Govt draws up plans to reduce housing wait

National 3 minutes, 33 seconds


THE Minister of Development yesterday announced that a new scheme is being drawn up to reduce the long waiting period for national housing from the current 20 years to about five.

At the State Legislative Council (LegCo) session yesterday, Development Minister Pehin Orang Kaya Hamzah Pahlawan Dato Seri Setia Hj Abdullah Begawan Mudim Dato Paduka Hj Bakar said plans were being drawn up to establish a "Housing Fund" scheme that will cut the long wait for National Housing Scheme (NHS) applicants in receiving their new homes.

"This plan will reduce the wait for applications from what it is currently, 18 to 20 years, to approximately only five years," said Pehin Dato Hj Abdullah.

NHS applicants will be encouraged to invest in the fund, which is intended to be part of the long-term solutions to reduce the outstanding national housing debt.

"The outstanding figure currently for housing (payments from NHS home owners owed to the scheme)... is approximately $16 million and involves as many as 1,493 people," said the minister, pointing out that the average amount owed was about $10,000 per person.

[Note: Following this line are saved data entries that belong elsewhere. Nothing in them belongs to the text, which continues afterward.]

Computed values

## B2 Mo2 Ta1 (space group P4/mbm, #127), r2SCAN structure
hybrid DFT (HSE06) results
⟨vF⟩: 6.17 ×10⁵ m/s

## 4H-SiC:N (P63mc, 1.56% of C sites, [N] = 7.6×10²⁰ cm⁻³), periodic array of neutral dopants, site beside 4 Si (quasi-cubic), at the undoped r2SCAN lattice, site symmetry 3m, no spin-orbit coupling
HSE06 on r²SCAN geometries results
remark: not checked against measurements; another form is close in energy, and other methods may prefer it
dopant-induced shift of the lowest CBM sublevel: -0.294 eV
fraction of conduction-band-edge spectral weight in the lowest of the split levels: 28 %
energy shift on doping of the second-lowest component of the split conduction band minimum: -0.019 eV
Bloch spectral weight of the next-to-lowest level of the split CB edge: 66 %

## a-In–Ga–Zn–O with cation ratio In:Ga:Zn = 2:1:3, O atom (of a hydroxyl; neighbours Zn at 1.98 Å (which has 4 O), In at 2.17 Å (4 O), In at 2.21 Å (6 O); H at 1.012 Å; 1.01 Å from the defect) at interstitial H (charge -1; as a hydroxyl; nearest metals Zn at 2.4 Å, Ga at 2.5 Å, In at 2.7 Å, In at 2.7 Å and In at 2.7 Å)
HSE06 ΔSCF on r²SCAN geometries results
remark: a learned potential made the glass; metals trap two of the electrons, and in HSE06 such forms are almost never as stable as charge +1; includes a lasting rearrangement of the glass; without the cell's charged background, about 0.2 eV higher per unit of positive charge
XPS chemical shift ΔEb of the O 1s level relative to its mean in the defect-free film: 0.82 eV

## vacuum-separated Hf0.5Zr0.5O2 (100) slab containing 6 cation layers and constructed from the monoclinic structure (space group P21/c), Hf and Zr in alternate planes, with 2 × (O replaced by 2 F) on each face per 27 Å² cell
HSE06 on r²SCAN+rVV10 geometries results
remark: not checked against measurements; the k-mesh can miss a band edge
average bulk-based EA of the two surfaces: 3.01 eV

## amorphous MoO3 with 4.1 OH per nm² (a model of molybdenum's native oxide), reaction MoOCl4 → MoOCl3* + Cl*, 1.46 nm² cell
r²SCAN+rVV10 results
remark: this method missed its lab check on barriers; from a constrained structure, not a true saddle; one patch of a glass that a learned potential made
activation barrier relative to the adsorbed state: 0.64 eV
TS energy relative to separated reactants: -0.31 eV

## the reaction SiF3N(CH3)2* → SiF2N(CH3)2* + F* on Mo/Si-terminated tetragonal MoSi2(110)
optB88-vdW//rev-vdW-DF2 results
remark: the same calculation in rev-vdW-DF2 missed its lab check; DFT didn't follow the whole path
ETS − EIS, with the adsorbed reactant as initial state: 0.43 eV
apparent activation energy relative to the gas-phase reactant: -0.39 eV

## reaction Al(C2H5)* + H* → Al* + C2H6* on Al-terminated θ-CuAl2(001)
harmonic transition-state theory on rev-vdW-DF2 results
remark: this method missed its lab check on barriers
log₁₀(k_−1/s⁻¹), reverse step, per site with θ = 1 for each reacting adsorbate, T = 300 °C: -3.4

## a-In–Ga–Zn–O with cation ratio In:Ga:Zn = 1:3:6, Zn atom (bonded to 4 O; 3.28 Å from the defect) at an O vacancy holding one H (charge -1; as H on metal; the missing O was bonded to 2 Ga and 2 Zn; nearest metals Ga at 1.3 Å, Zn at 1.8 Å, Zn at 2.0 Å, Zn at 3.1 Å and Ga at 3.6 Å)
DFT (r2SCAN) results
remark: not checked against measurements; a learned potential made the glass; metals trap two of the electrons, and in HSE06 such forms are almost never as stable as charge +1; includes a lasting rearrangement of the glass; without the cell's charged background, about 0.2 eV higher per unit of positive charge; with the core hole its sign may differ
initial-state Zn 1s core-level binding energy shift relative to the Zn average in the defect-free film: -0.61 eV
initial-state Zn 1s core-level binding energy shift relative to the same atom in the defect-free structure: 0.24 eV

## a-In–Ga–Zn–O with cation ratio In:Ga:Zn = 4:2:3, O atom (neighbours Zn at 1.93 Å (which has 4 O), Zn at 1.99 Å (4 O), Zn at 2.00 Å (4 O), In at 2.14 Å (5 O); 2.71 Å from the defect) at interstitial H (charge -1; as H on metal; nearest metals Zn at 1.8 Å, In at 1.9 Å, Zn at 3.0 Å, Zn at 3.1 Å and In at 3.2 Å)
r²SCAN ΔSCF results
remark: not checked against measurements; a learned potential made the glass; usually not the lowest form at this charge; without the cell's charged background, about 0.2 eV higher per unit of positive charge
XPS chemical shift ΔEb of the O 1s level relative to its mean in the defect-free film: -0.02 eV

## elementary step hfac* + NH3* → H(hfac)* + NH2* over Ru(0001), Hhfac: hexafluoroacetylacetone (enol), hfac: hexafluoroacetylacetonate
harmonic transition-state theory on RPBE//rev-vdW-DF2 results
remark: a lower minimum lies just before the saddle
log10 of the forward rate constant in s⁻¹ at 200 °C, per site at unit coverages: 2.4
log10 of the forward rate constant in s⁻¹ at 300 °C, per site at unit coverages: 4.0
log10 of the forward rate constant in s⁻¹ at 400 °C, per site at unit coverages: 5.2

## gaseous Hf(NHMe)(OMe)3
PBE0-D3(BJ) results
electric dipole moment: 0.32 D
HOMO energy, E_HOMO: -6.23 eV
calculated HOMO-LUMO energy gap: 5.92 eV
ZPE correction to the electronic energy: 464.5 kJ mol⁻¹
molar entropy under standard conditions of pressure, 298 K: 552 J/(mol K)
harmonic frequency of the strongest IR band: 1225 cm-1

## GaN in the wurtzite structure, stress-free
r²SCAN+rVV10 results
theoretical density: 6.149 g/cm³
effective polar optical phonon frequency in the plane normal to c: 557 cm-1
effective polar phonon frequency along c: 534 cm-1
First-principles data

gallium aluminum phosphide Ga$_2$AlP$_3$ [I$\bar{4}$m2] / PET-MAD-S 1.6 (machine-learned potential) (remark: without LO-TO splitting) / top zone-centre optical mode: 442 cm^-1
TaSnSe2S2, sheet / GGA-PBEsol / cell length a: 3.581 Å / cell length b: 6.620 Å / mean nearest-neighbor separation: 2.518 Å / out-of-plane distance between the outermost atoms: 3.008 Å
NiNaNO4 [Pnma] / PBE+U / average volume per atom: 13 Å³ per atom
SnNaFBr$_2$ [P4/mmm] / PET-MAD-S 1.6 (machine-learned potential) / K$_0$: 28 GPa
WHfCSi [R3m], -0.8% biaxial strain in the (0001) plane / PET-MAD-S 1.6 (machine-learned potential) / average volume per atom: 14 Å³ per atom
titanium vanadium silicide TiVSi$_4$ [Amm2], +3% uniaxial strain along [001] / PET-OMat-S (machine-learned potential) / energy difference ΔE with respect to the unstrained lattice: 6.147 meV per atom / stress along the uniaxial loading direction (positive for tension): 4.636 GPa
magnesium zirconium oxide MgZrO$_3$ [Cm] / GGA-PBE (remark: doubtful) / reciprocal of the direction-averaged inverse hole effective mass: 4.004 mₑ
intermetallic HfV [P$\bar{6}$m2] / AM05 / density of states N(E) averaged over approximately E$_F$ ± 0.2 eV: 1.426 states/eV per atom / avg. Fermi velocity v$_F$: 2.380 10⁵ m/s / electron spin polarization in an energy window around E$_F$: 44.53 % / maximum local spin moment: 0.947 μB
γ-CuBr [F$\bar{4}$3m], -1% uniaxial strain along [111] / GFN1-xTB (tight binding) / energy difference ΔE with respect to the unstrained lattice: 0.347 meV per atom / stress along the uniaxial loading direction (positive for tension): -0.450 GPa
full-Heusler AlFe$_2$Nb [Fm$\bar{3}$m], -1.5% biaxial strain in the (001) plane / GGA-PBE / minimum optical phonon frequency ω$_{min}$ at the Γ point (imaginary modes negative): 232.2 cm^-1
PbSnSSe [R3m], -1% biaxial strain in the (0001) plane / GGA-PBEsol / cell length a: 4.140 Å / c-axis length: 20.71 Å / ρ: 7.082 g/cm³ / mean nearest-neighbor separation: 2.911 Å / smallest first-neighbour distance of lead: 2.947 Å / longest Pb–neighbour distance in the first coordination sphere: 3.022 Å
Mn2Ir4HgGe [R-3m], +3% biaxial strain in the (0001) plane / GGA-PBE / strain component in the direction normal to (0001): -2.156 %
CdZn3SSe3 [R3m] / DFT-LDA (remark: without LO-TO splitting) / top zone-centre optical mode: 292 cm^-1
C$_3$Si [P$\bar{4}$m2], +2% biaxial strain in the (001) plane, other dimensions held / RPBE / energy difference ΔE with respect to the unstrained lattice: 12.07 meV per atom / mean in-plane normal stress in the tension-positive convention: 11.47 GPa
molybdenum cobalt boride MoCoB [Pnma], +0.5% biaxial strain in the (010) plane / GGA-PBE / average volume per atom: 10 Å³ per atom; vs lab value: unstrained MoCoB (Pnma): volume = 10.39 Å³/atom (diffraction)
BiSbTe$_3$, 2D slab, +1.5% uniaxial strain in its plane, at right angles to a shortest lattice vector / HSE06@PBE / conduction band minimum below the vacuum level: 4.2 eV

Simulation summary

Zr6IrBiSb (P-62m, hexagonal) by OFR2 -> density of states within about 0.4 eV of the Fermi level 0.808 states/eV per atom
Ba2IrAu (R3m) by PBEsol -> volume 37 Å³ per atom
C2N2O6S2 (C2/c, monoclinic), pressurized to 1.5 GPa by HSE06+D3(BJ) -> calculated smallest direct gap 5.352 eV
Ni4Ag5 (I4/mmm, tetragonal), using the Ni4Cu5 cell parameters by MACE-MPA-0 (machine-learned potential) -> bulk modulus 426 GPa
Li2Ba2BiSb (Imma, orthorhombic) by HSE06 -> calculated smallest direct gap 0.741 eV
Cr2PdTe6 (P-31m, trigonal), pressurized to 2 GPa by HSE06 -> density of states within about 0.2 eV of the Fermi level 0.279 states/eV per atom, spin polarisation near the Fermi level 13.12 %, largest spin moment on one atom 3.095 μB
Nb2Sn (P63/mmc) by LDA (VWN) -> calculated band gap 0.0 eV
C8H10N14O4 (P-1, triclinic), biaxially strained by -1% in the (001) plane by rVV10 -> hole mass (harmonic mean over directions) 1.896 m_e, energy relative to the unstrained cell 0.223 meV/atom, mean in-plane stress, positive in tension -0.390 GPa
K2SiBr6 (I4/m, tetragonal) by LAK -> calculated smallest direct gap 2.293 eV
Rh2CoPtAl4 (R-3m), -1% biaxial strain in the (0001) plane by PBEsol -> density of states within about 0.2 eV of the Fermi level 0.513 states/eV per atom, spin polarisation near the Fermi level 18.60 %, largest spin moment on one atom 0.566 μB, energy relative to the unstrained cell 3.399 meV/atom, mean in-plane stress, positive in tension -4.093 GPa
RbKBrI (P4/mmm) by PBEsol -> hole mass (harmonic mean over directions) 1.120 m_e, shear modulus (Hill average) 6.40 GPa, Young's modulus (Hill average) 16.46 GPa, elastic constant C11 21.78 GPa, elastic constant C12 13.91 GPa
Ni4AuAl3 (P4/mmm, tetragonal) by PET-OMat-S (machine-learned potential) -> bulk modulus 162 GPa
Rb2CoF6 (Fm-3m, cubic), -3.6% strain applied along the [001] axis by PBEsol (remark: doubtful) -> volume 16 Å³ per atom; vs observed: unstrained Rb2CoF6 (Fm-3m): volume 16.82 Å³/atom (diffraction)
NiAs-type AlAs (P63/mmc, hexagonal) by BLYP -> density of states within about 0.2 eV of the Fermi level 0.254 states/eV per atom, mean Fermi velocity 5.722 10⁵ m/s
BaY2FeO6 (R-3, rhombohedral) by r²SCAN -> volume 15 Å³ per atom
CaSbO3 (C2/m, monoclinic), using the SrSbO3 cell parameters by r²SCAN -> elastic Debye temperature 402.8 K
TiMn2Ga5 (I4/mmm, tetragonal) by LDA -> magnetic moment 0.6 μB per atom
Nb5Mo3 (P4/mmm, tetragonal), pressurized to 20 GPa by r²SCAN (remark: doubtful: the k-mesh, or the interpolation on it, may be too coarse) -> density of states within about 0.2 eV of the Fermi level 0.673 states/eV per atom
CsNbO3 (R3m, rhombohedral) by PBEsol -> formation energy -2.4 eV per atom
WSe2 (P-6m2, hexagonal), pressurized to 4 GPa by HSE06+D3 -> electron effective mass 0.46 electron masses
GeH3Cl (Cmc21), at 3 GPa by HSE06+D3 -> longest distance from Ge to its first shell of neighbours 1.507 Å, change in volume -21.02 %
ZrMnZn3Hg (R3m, rhombohedral), +2.4% strain applied along the [0001] axis by PBEsol -> volume 16 Å³ per atom
Al4Si2SeS (C2, monoclinic) by PET-OMAD-S (machine-learned potential) -> volume 22 Å³ per atom
In3Ga4Sb3As4 (R3m, rhombohedral), pressurized to 4.5 GPa by r²SCAN -> volume 26 Å³ per atom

Computed values

| Crystal | Symmetry | Case | Theory | Remark | Result |
|---|---|---|---|---|---|
| single interstitial Cu atom in a-Zn2SiO4 | - | charge +1, mean over cells | r2SCAN | a learned potential made the glass | Bader charge of Cu (at the transition state of migration) 0.71 e; net spin moment (at the transition state of migration) 0 μB; distance from Cu to its nearest atom (at the transition state of migration) 2.00 Å; strain energy of the glass (at the transition state of migration) 0.96 eV |
| neutral Co atom interacting with a neutral Tc atom in vacuum | - | lowest electronic state found, relative to the separate atoms | scalar-relativistic ωB97M-V | not checked against measurements | interaction energy (2 Å apart) -0.701 eV |
| AlN | F-43m | three-layer (111) twin lamella, both faces together | LDA on r2SCAN geometries | not checked against measurements | fault energy -159 mJ/m² |
| isolated Ir adatom at an Sn-alloyed B-type step edge on Ir(111) (Sn in alternate edge sites) | - | - | transition-state theory on PBEsol with r2SCAN+rVV10's prefactor | the same calculation in r2SCAN+rVV10 missed its lab check on barriers; the adatom is metastable, as it's lower once it enters or rearranges the surface; the added element's arrangement is assumed | rate per path of hopping along the step's foot (25 °C) 0.0012 s⁻¹; rate per path of hopping along the step's foot (100 °C) 1.4 s⁻¹; rate per path of hopping along the step's foot (250 °C) 4400 s⁻¹; rate per path of hopping along the step's foot (400 °C) 380000 s⁻¹ |
| gas-phase reaction SnCl4(NH3) → SnCl4 + NH3 | - | - | ωB97M(2)//PBE0-D3(BJ) | not checked against measurements | bond dissociation enthalpy at 298 K 60.1 kJ/mol |
| SiH(OH) + H channel of gas-phase SiH2(OH) dissociation | - | - | ωB97M-V//ωB97X-D3(BJ) | not checked against measurements | bond dissociation energy at 0 K 2.23 eV |
| amorphous oxide with a metal composition of In:Ga:Zn = 4:2:3 | - | O atom (bonded to 3 Ga and 1 Zn; 4.00 Å from the defect) at interstitial H (charge -1; as a hydroxyl; nearest metals Zn at 2.7 Å, Ga at 2.7 Å, Zn at 2.7 Å, In at 2.8 Å and In at 3.0 Å) | HSE06 on r2SCAN geometries | such values missed their lab check; a learned potential made the glass; metals trap two of the electrons, and in HSE06 such forms are almost never as stable as charge +1; includes a lasting rearrangement of the glass | quadrupole coupling C_Q of ¹⁷O 2.48 MHz |
| the reaction SiF2I2* → SiFI2* + F* on Co/Si-terminated CoSi(100) | - | - | harmonic transition-state theory on optB88-vdW//rev-vdW-DF2 | the same calculation in rev-vdW-DF2 missed its lab check on barriers; only an estimate, as no saddle converged | log10 of the forward rate constant in s⁻¹ (200 °C) 7.2; log10 of the forward rate constant in s⁻¹ (300 °C) 8.2; log10 of the forward rate constant in s⁻¹ (400 °C) 8.9; log10 of the backward rate constant in s⁻¹ (300 °C, per site at unit coverages) -1.4; log10 of the reaction probability per collision from the gas (300 °C) 0.0 |
| electron-induced loss of a singly charged fluorine cation from gas-phase CFCl2Br leaving neutral CCl2Br and 2 free electrons | - | - | ωB97M-V//ωB97X-D3(BJ) | - | thermochemical threshold energy at 0 K 21.95 eV |
| Dy2O3 | Ia-3 | P on O's site | G₀W₀@r2SCAN + r2SCAN relaxation energies | the host's gap may be too narrow; not converged with the cell's size; not checked against measurements; 4f levels left out | transition level above valence band (+1/-1) 3.63 eV |
| NbSiAs | P4/nmm | r2SCAN structure | r2SCAN + spin-orbit coupling | - | product ρλ of resistivity and mean free path (constant mean free path, along a) 49.3 ×10⁻¹⁶ Ω m²; product ρλ of resistivity and mean free path (constant mean free path, along c) 64.6 ×10⁻¹⁶ Ω m²; product ρλ of resistivity and mean free path (constant mean free path, from the conductivity's mean over directions) 53.5 ×10⁻¹⁶ Ω m² |
| wurtzite Al0.67Sc0.33N with Zn on 6.25% of the cation sites and compensating vacancies on 2.08% of the N sites | - | stress-free, one quasi-random Al29Sc16Zn3N47 cell, uniform polarization reversal through the layered hexagonal structure | PBEsol | the same calculation in r2SCAN+rVV10 missed its lab check; real films switch at far lower fields | intrinsic coercive field from the path's steepest slope (forward) 9.2 MV/cm; intrinsic coercive field from the path's steepest slope (backward) 7.8 MV/cm |
| bare ruthenium(0001) | - | (2,4-dimethylpentadienyl)(ethylcyclopentadienyl)ruthenium adsorbed on a full inhibitor layer of acetylacetone (enol) (bound by Hacac → C5H7O2* + ½ H2; 2.5 per nm²), less one molecule per cell,, 1.57 nm² cell | r2SCAN+rVV10 | - | shortest distance from the molecule's H to the surface's Ru 2.50 Å; height of the precursor's Ru above the undisturbed layer's top heavy atom 2.5 Å; net Bader charge of the adsorbed molecule -0.02 e |
| the aqueous cleavage of the Si-O bond of Si(OH)3-OSi(OH)3 (a cluster model of SiO2) by NH3 | - | 3 further explicit waters, etchant at 1 mol/L, associative path | ωB97M-V/SMD//B3LYP-D4 | this method missed its lab check | electronic energy of the reactant complex relative to the separated reactants -73.5 kJ/mol; electronic energy of the first transition state relative to the separated reactants (Si-N forms) -39.6 kJ/mol; electronic energy of the intermediate relative to the separated reactants (adduct) -61.7 kJ/mol; electronic energy of the second transition state relative to the separated reactants (Si-O breaks) 15.1 kJ/mol; electronic energy of the product complex relative to the separated reactants -49.5 kJ/mol |
| F2 on the hydroxylated (-111) facet of monoclinic-phase ZrO2 bearing 4.5 bridging OH nm⁻² | - | coverage 0.75 per nm², reacted: split into 2 × F (on Zr), 1 F-F bond opened | r2SCAN+rVV10 | not checked against measurements | reactive adsorption energy from the gas (negative if exothermic) -4.43 eV |
| NMe3 adsorbed on hydroxylated monoclinic HfO2(-111), with 2.3 terminal OH and 2.3 bridging OH per nm² | - | coverage 0.76 per nm², intact | r2SCAN+rVV10 | - | net Bader charge on the adsorbate 0.04 e; vacuum level shift on adsorption -0.41 eV |
| freestanding Hf0.5Zr0.5O2 membrane with (011) faces and 8 cation layers, derived from the polar oIII polymorph (Pca2_1) | - | polar axis c, Hf and Zr in alternate planes, with 3 × (O replaced by NH) on each face per 37 Å² cell | LDA on r2SCAN+rVV10 geometries | not checked against measurements | energy of the crystal that it was cut from relative to the bulk monoclinic (P21/c) phase 43.3 meV per cation |
| neutral Si atom interacting with a neutral Cd atom in vacuum | - | lowest electronic state found, classical scattering by the repulsive part of the potential, Cd striking Si at rest, by laboratory energy | scalar-relativistic r2SCAN | not checked against measurements | nuclear stopping cross section (at 500 eV) 602 eV Å²; nuclear stopping cross section (at 1501 eV) 1120 eV Å²; nuclear stopping cross section (at 5003 eV) 1900 eV Å²; nuclear stopping cross section (at 15008 eV) 2720 eV Å² |
| clean TiN(100) | - | O atom (bonded to Ti of the surface) of the adsorbed product of the step RuO4 → RuO3* + O*, coverage 0.86 per nm² | r2SCAN ΔSCF on r2SCAN+rVV10 geometries | not checked against measurements; may be in another magnetic state; the product may have lower forms | core-level O 1s binding-energy shift (relative to O bonded to Ru in gaseous RuO4, after adding the adsorbate-free surface's work function) -8.03 eV; initial-state part of the O 1s shift (relative to O bonded to Ru in gaseous RuO4, after adding the adsorbate-free surface's work function) -5.39 eV; final-state (screening) part of the O 1s shift (relative to O bonded to Ru in gaseous RuO4, after adding the adsorbate-free surface's work function) -2.64 eV |
| the gas-phase dissociative electron attachment e⁻ + Ta(vinyl)Cl4 → Ta(vinyl)Cl3 + Cl⁻ | - | - | PBE0-D3(BJ)//ωB97X-D3(BJ) | not checked against measurements | thermochemical threshold energy at 0 K 0.21 eV |
| corundum (Al2O3) | - | C–Zr complex (CO–ZrAl), charge -1, C1 symmetry | HSE06 at r2SCAN's lattice | - | mean distance from C to 2 Al neighbours (for the defect's C) 1.870 Å |
| aqueous conversion of [BiCl4(H2O)2]⁻ (octahedral, singlet) to [BiCl4]⁻ (seesaw, singlet) | - | balanced by liquid water | LC-ωPBE-D3(BJ)/SMD//B3LYP-D4 with no outer waters | not checked against measurements | standard Gibbs energy change at 25 °C -13.6 kJ/mol |
| La,W-codoped polar orthorhombic ZrO2 (Pca2₁) with 6.25% La and 3.12% W on the cation sites | - | stress-free, one quasi-random Zr29La2WO64 cell | HSE06 | - | mean static permittivity (at fixed strain) 27.6; static permittivity along the long axis a (at fixed strain) 22.4; static permittivity along b (at fixed strain) 30.0; static permittivity along the polar axis c (at fixed strain) 30.3 |
| gas-phase reaction ScMe3 + NH3 → ScMe2(NH2) + CH4 | - | - | transition-state theory on ωB97M-V//PBE0-D3(BJ) | not checked against measurements; the reactants first form a complex; the barrier from the reactants' complex may be much higher | log10 of the rate per molecule in s⁻¹ under 100 Pa of the co-reactant (400 °C) 6.3 |
| e + MoHCl3 → H + MoCl3+ + 2e (dissociative ionization, gas phase) | - | - | B2GP-PLYP-D3(BJ)//ωB97X-D3(BJ) | not checked against measurements | thermochemical threshold energy at 0 K 11.24 eV |
| BaAg5 | P6/mmm | - | RPBE | not checked against measurements | Fermi surface area summed over both spins 20.5 Å⁻²; mean Fermi velocity 7.95 ×10⁵ m/s; density of states at the Fermi level 0.558 states/(eV atom) |
| STHs (O-O peroxide defect, q = +2) in a-Ga-Zn-O (Ga/Zn = 1/1) | - | on atoms within a few Å of an O site at the top of the valence band, originally bonded to Zn at 1.91 Å, Zn at 1.99 Å, Zn at 2.02 Å, Zn at 2.05 Å, Fermi level at the conduction band minimum, against the perfect film | HSE06 | a learned potential made the glass; not checked against measurements, and a related check on crystals missed; one site in one model | formation energy (charge +2) 4.87 eV |
| FeB-type ZrSi | - | r2SCAN structure, axes b < c < a | PBEsol + Boltzmann transport with a constant relaxation time | the same calculation in r2SCAN missed its lab check on Hall coefficients for a constant mean free path; a component's sign depends on the scattering that is assumed | ordinary weak-field Hall coefficient at 295 K (negative if electron-like) (field along a) -13.3 ×10⁻¹⁰ m³/C; ordinary weak-field Hall coefficient at 295 K (negative if electron-like) (field along b) -23.9 ×10⁻¹⁰ m³/C; ordinary weak-field Hall coefficient at 295 K (negative if electron-like) (field along c) -10.7 ×10⁻¹⁰ m³/C; ordinary weak-field Hall coefficient at 295 K (negative if electron-like) (averaged over directions) -16.0 ×10⁻¹⁰ m³/C |
| 3C-SiC | - | vacant Si site (VSi), 3C polytype, charge -1, spin 3/2, about Td symmetry, nucleus: C with 3 Si at 1.83 Å, with the most spin, mean of 4 alike | HSE06 | - | isotropic ¹³C hyperfine coupling a 46.5 MHz; axial ¹³C hyperfine coupling b (A∥ = a + 2b) 17.4 MHz; net spin on the atom (in its Voronoi cell) 0.603 electrons; net s spin on the atom (in its PAW sphere) 0.030 electrons; net p spin on the atom (in its PAW sphere) 0.301 electrons |
| cubic BAs | F-43m | interstitial H next to interstitial H, charge 0, atom: As with 4 B at 2.03 to 2.07 Å, 2.4 Å from the defect | PBEsol ΔSCF on r2SCAN geometries | such values missed their lab check | core-level As 3d binding-energy shift (relative to the perfect crystal) -0.16 eV |
| (0001) face of beta-Si3N4 carrying 6.0 OH and 6.0 NH groups per square nanometer | - | etch step (*N)2(*NH)Si(OH) + H2O(g) → (*N)2Si(OH)2···*NH2 (H2O adding across the Si-N back bond (to *NH)), 1.50 nm² cell | r2SCAN+rVV10 | the surface is metastable, as it has a lower form | length of the new Si-O bond in the product 1.77 Å; length of the new N-H bond in the product 1.03 Å |
| interstitial H in amorphous In-Ga-Zn oxide (In:Ga:Zn = 1:1:2) | - | charge -1, with H bonded to In at 1.89 Å, In at 1.98 Å, and 2.49 Å from the nearest O | r2SCAN | a learned potential made the glass; this method's wavenumbers just missed their lab check | highest harmonic wavenumber of H 1300 cm-1; Bader charge of H -0.44 e |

Another long-term solution being considered is having NHS payments being taken from a retiree's pension. "Not in a manner whereby they retire and pay in cash without any reduction from their pension," stressed the minister, adding that currently, "only a portion of the remaining housing loan can be collected through the gratuity as outlined by set guidelines".

However, Pehin Dato Hj Abdullah also pointed out that some people are abusing the privilege of having government housing loans.

"A number of national housing recipients are not using the government house loans, instead they are being used to extend homes. This is not encouraged and what is expected is that the government loans are used for (making) national housing payments," he said.

Another consideration highlighted by the minister was for the tenure of the housing loans to coincide with the applicant's remaining years in the civil service.

The Minister of Development cited several short-term solutions outlined by Minister of Finance II Pehin Orang Kaya Laila Setia Dato Seri Setia Hj Abdul Rahman Hj Ibrahim. Among the reforms are steps to ensure that monthly payments are consistent.

The minister said that payments will be deducted from wages and not deferred temporarily, or indefinitely, with applicants being restricted from changing the method of payment from salary deductions to cash payments.

"The maximum period for repayment will also be reduced to 25 or 30 years to ensure the monthly repayments are not too low," said the minister, adding that a monthly statement will be sent to respective homeowners.

"The outstanding debt must also be settled before the transfer of ownership and land grants will be considered," stressed the minister.

Renovations to the homes will also be prohibited until the balance has been cleared, he said.

Applicants will also be required to clear any other outstanding rent or housing payments before an NHS application is accepted, he added.

Another short-term solution to help reduce housing debt, said Pehin Dato Hj Abdullah, was the Al-Gharimin (debt-ridden) payments made by the Islamic Religious Council.

"A portion of the outstanding housing debt has been settled through Al-Gharimin payments through the Islamic Religious Council, which last year amounted to $2 million being paid," said the minister.

Religious Affairs Minister Pehin Jawatan Luar Pekerma Raja Dato Seri Utama Dr Ustaz Hj Mohd Zain Hj Serudin reported to the assembly that $6.7 million in Al-Gharimin payments is to be used in paying housing debt.

"Up to this point, support for 539 people is being provided by the Islamic Religious Council totalling $6,725,993.53," he said.

He added that as many as 145 people have not qualified for Al-Gharimin support as many were able to make housing payments through several other ways.

"There are many reasons, among them are that they have the means to make the payments, are still employed, can make payments through salary deductions and have kin who are able to pay the housing debt or a guarantor," he said.

The minister also cited that some had renovated their homes to the extent that the additions cost close to the original value of their homes.